According to the pull request thread on removing ACM from C++, what default value, in seconds, should be kept in a single spot at a minimum?

Passage shown:
■ ■ ■ ■ ■ ■ ■

Remove ACM in C++ #2067

bernardnormier · 2024-04-19T21:45:57Z

This PR removes ACM from C++ and the ACM JS test (since it relies on the now removed C++ test).

It's layered over #2059.

Note: this PR does not remove the various SessionTimeout properties and related implementation code (keep alive and the like) from Glacier2 and IceGrid. This is for a follow-up PR.

bernardnormier · 2024-04-21T13:26:35Z

cpp/config/templates.xml

@@ -15,7 +15,6 @@
            <property name="Glacier2.Client.Endpoints" value="${client-endpoints}"/>
            <property name="Glacier2.Server.Endpoints" value="${server-endpoints}"/>
            <property name="Glacier2.InstanceName" value="${instance-name}"/>
-            <property name="Glacier2.SessionTimeout" value="${session-timeout}"/>


I will remove the IceGrid SessionTimeout properties in a follow-up PR.

bernardnormier · 2024-04-21T13:28:38Z

cpp/src/Glacier2/SessionRouterI.cpp

 {
-    return current.con->getACM().timeout;
+    // TODO: better way to retrieve idle timeout


At a minimum, we should have a single spot for the default (60s).

bernardnormier · 2024-04-21T13:31:44Z

cpp/src/Glacier2Lib/SessionHelper.cpp

    }

+    // TODO: verify remote idle timeout is compatible with local idle timeout


Related question: what are compatible idle timeouts?
Do we take into account the setting for the local EnableIdleCheck too?

bernardnormier · 2024-04-21T13:33:33Z

cpp/src/Glacier2Lib/SessionHelper.cpp

@@ -495,14 +497,9 @@ SessionHelperI::connected(const Glacier2::RouterPrx& router, const optional<Glac
            _session = session;
            _connected = true;

-            if (acmTimeout > 0)


It's not clear to me why the close callback was sent only for acmTimeout > 0.

I also don't know why we do this.

bernardnormier · 2024-04-21T13:35:03Z

cpp/src/Ice/ConnectionFactory.cpp

-        {
-            // Ensure all the connections are finished and reapable at this point.
-            vector<Ice::ConnectionIPtr> cons;
-            _monitor->swapReapedConnections(cons);


I don't understand the reaping logic in the ACM code.

Presumably when the new idle check code aborts a connection, this connection gets cleaned up. It doesn't need to be "reaped".

The connection doesn't get removed from the factory because the connection doesn't have a reference to the factory.

When a connection is done, it's added to a "reap connection" collection. This collection is held by the ACM code and it's indeed not correct since it has nothing to do with ACM.

Each time a new connection is added to the outgoing/incoming connection factories, the "reap connection" collection is checked and connections from this collection are removed from the factory.

Removing this code implies that connections will leak until the factory is destroyed.

Either you add another class to hold the "reap connection" collection or you fix the connection class to have a circular reference to the connection factory.

■ ■ ■ ■ ■ ■ ■

Information shown:
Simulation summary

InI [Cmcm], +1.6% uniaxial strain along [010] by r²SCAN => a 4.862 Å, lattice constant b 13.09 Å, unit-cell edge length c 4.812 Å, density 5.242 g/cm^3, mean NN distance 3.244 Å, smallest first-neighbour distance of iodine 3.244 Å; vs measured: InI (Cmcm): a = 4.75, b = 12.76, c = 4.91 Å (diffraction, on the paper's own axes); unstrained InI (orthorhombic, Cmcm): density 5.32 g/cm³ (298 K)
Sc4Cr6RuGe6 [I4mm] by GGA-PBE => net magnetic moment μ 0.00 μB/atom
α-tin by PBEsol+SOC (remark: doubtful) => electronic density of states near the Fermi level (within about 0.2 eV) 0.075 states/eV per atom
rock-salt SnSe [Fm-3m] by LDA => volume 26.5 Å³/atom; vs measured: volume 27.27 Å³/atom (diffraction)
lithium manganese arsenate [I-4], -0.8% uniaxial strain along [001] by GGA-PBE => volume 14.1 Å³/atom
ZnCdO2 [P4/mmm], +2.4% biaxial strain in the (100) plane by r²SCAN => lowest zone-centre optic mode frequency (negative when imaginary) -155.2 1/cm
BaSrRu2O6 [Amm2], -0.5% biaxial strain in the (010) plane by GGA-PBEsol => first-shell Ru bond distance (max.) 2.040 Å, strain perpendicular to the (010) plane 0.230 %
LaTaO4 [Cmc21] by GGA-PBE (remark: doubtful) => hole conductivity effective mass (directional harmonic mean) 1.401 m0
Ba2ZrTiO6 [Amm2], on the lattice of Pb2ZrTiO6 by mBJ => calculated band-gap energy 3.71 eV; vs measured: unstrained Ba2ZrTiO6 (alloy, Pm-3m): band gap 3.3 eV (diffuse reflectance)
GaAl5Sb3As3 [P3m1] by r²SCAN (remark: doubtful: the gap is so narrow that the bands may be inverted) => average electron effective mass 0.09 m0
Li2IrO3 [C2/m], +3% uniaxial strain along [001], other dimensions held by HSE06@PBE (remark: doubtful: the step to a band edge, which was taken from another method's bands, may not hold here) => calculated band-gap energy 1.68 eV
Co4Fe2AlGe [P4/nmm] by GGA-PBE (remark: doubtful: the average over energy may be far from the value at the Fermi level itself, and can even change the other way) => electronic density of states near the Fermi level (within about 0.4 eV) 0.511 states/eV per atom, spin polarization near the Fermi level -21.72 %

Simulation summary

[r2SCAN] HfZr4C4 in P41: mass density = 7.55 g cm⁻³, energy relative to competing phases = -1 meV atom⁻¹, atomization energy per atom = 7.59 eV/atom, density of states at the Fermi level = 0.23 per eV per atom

■ ■ ■ ■ ■ ■ ■

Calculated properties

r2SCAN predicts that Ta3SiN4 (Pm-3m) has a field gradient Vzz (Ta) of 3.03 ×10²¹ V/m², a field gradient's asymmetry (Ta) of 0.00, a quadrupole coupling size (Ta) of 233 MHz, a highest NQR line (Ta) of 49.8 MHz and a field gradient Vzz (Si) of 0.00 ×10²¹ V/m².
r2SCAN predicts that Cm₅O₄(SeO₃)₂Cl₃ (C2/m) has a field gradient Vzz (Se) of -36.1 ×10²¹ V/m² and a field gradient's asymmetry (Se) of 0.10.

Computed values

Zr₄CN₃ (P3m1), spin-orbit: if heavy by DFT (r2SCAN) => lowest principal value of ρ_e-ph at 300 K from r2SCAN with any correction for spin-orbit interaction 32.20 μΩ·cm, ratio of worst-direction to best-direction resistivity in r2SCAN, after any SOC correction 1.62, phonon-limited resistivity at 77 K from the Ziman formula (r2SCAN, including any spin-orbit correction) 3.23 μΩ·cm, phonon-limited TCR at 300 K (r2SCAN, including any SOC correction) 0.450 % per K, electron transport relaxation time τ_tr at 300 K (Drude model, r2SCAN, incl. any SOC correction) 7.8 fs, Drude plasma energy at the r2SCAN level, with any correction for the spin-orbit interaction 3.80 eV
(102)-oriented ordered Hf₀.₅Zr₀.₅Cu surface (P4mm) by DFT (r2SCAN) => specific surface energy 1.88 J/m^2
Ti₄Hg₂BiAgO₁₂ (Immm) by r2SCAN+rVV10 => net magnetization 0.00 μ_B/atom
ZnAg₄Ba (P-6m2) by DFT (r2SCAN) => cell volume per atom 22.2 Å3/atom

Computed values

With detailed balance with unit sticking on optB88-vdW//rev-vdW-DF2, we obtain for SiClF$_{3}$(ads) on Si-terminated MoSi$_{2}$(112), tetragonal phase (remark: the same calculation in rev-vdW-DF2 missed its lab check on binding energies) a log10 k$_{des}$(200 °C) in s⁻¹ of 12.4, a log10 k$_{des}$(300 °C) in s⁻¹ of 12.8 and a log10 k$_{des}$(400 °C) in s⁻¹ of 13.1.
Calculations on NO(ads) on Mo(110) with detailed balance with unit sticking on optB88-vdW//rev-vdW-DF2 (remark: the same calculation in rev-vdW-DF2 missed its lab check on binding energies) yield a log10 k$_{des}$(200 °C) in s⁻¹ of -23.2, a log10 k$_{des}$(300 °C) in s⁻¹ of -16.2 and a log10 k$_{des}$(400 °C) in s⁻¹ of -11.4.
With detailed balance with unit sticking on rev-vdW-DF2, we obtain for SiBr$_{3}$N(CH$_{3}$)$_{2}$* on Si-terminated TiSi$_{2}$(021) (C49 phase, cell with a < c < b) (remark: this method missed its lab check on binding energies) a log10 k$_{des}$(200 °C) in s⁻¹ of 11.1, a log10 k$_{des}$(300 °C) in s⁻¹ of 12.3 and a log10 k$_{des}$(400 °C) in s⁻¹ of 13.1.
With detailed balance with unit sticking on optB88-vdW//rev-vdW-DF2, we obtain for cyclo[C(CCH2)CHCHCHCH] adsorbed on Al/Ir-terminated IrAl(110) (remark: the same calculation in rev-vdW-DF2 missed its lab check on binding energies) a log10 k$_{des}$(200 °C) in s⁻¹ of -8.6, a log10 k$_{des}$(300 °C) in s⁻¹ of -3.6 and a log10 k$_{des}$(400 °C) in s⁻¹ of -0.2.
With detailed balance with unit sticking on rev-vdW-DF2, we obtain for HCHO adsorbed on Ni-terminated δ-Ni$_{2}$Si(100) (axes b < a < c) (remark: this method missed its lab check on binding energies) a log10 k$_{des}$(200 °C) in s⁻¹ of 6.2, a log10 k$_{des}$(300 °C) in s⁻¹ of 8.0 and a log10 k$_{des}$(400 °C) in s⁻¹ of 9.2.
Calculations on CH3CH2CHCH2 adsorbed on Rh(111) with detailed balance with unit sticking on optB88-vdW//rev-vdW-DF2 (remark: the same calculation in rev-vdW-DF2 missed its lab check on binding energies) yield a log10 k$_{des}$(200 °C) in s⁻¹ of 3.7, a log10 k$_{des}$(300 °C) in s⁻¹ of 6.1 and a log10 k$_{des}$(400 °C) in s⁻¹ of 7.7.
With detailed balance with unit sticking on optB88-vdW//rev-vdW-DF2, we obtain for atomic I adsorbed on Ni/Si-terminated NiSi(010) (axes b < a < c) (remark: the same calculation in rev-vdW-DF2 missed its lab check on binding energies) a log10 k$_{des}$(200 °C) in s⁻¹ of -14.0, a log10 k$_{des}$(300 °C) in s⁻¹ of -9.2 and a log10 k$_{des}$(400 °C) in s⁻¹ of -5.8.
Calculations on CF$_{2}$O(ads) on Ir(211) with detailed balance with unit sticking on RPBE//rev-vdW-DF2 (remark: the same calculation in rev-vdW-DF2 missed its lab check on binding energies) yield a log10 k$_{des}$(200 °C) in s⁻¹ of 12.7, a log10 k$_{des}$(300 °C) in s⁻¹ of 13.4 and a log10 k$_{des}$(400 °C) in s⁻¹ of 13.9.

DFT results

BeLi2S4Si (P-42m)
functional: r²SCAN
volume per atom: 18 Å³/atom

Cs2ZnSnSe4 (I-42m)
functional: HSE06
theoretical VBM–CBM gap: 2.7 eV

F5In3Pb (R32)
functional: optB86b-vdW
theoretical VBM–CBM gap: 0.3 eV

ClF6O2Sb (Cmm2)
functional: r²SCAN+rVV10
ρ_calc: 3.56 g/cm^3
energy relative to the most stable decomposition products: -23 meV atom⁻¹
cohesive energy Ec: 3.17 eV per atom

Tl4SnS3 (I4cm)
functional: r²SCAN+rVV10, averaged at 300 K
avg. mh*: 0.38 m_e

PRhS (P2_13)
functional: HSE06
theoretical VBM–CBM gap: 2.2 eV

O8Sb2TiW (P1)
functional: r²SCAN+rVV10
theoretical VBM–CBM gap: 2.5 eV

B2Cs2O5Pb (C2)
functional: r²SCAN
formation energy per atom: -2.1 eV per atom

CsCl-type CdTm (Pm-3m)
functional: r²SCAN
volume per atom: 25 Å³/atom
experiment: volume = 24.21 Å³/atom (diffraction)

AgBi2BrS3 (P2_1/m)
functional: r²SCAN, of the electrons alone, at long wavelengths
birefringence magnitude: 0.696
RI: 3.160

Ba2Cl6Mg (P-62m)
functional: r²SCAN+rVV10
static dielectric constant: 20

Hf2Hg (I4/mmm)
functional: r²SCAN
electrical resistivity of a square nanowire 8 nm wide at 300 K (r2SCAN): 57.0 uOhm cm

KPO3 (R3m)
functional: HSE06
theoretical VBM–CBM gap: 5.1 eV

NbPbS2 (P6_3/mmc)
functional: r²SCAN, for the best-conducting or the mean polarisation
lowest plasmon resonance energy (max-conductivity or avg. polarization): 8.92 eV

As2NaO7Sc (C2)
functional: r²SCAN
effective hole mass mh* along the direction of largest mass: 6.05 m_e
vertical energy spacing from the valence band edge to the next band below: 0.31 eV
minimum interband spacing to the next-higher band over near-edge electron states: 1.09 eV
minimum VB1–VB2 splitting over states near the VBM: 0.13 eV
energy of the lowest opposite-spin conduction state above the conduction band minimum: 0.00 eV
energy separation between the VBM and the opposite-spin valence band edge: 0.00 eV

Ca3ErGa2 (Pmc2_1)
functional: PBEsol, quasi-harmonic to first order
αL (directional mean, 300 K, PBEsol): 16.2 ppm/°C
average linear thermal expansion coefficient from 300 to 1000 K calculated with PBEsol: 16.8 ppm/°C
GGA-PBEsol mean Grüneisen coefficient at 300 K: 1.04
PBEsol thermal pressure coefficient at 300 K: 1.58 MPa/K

■ ■ ■ ■ ■ ■ ■

Solution for this task: 60 seconds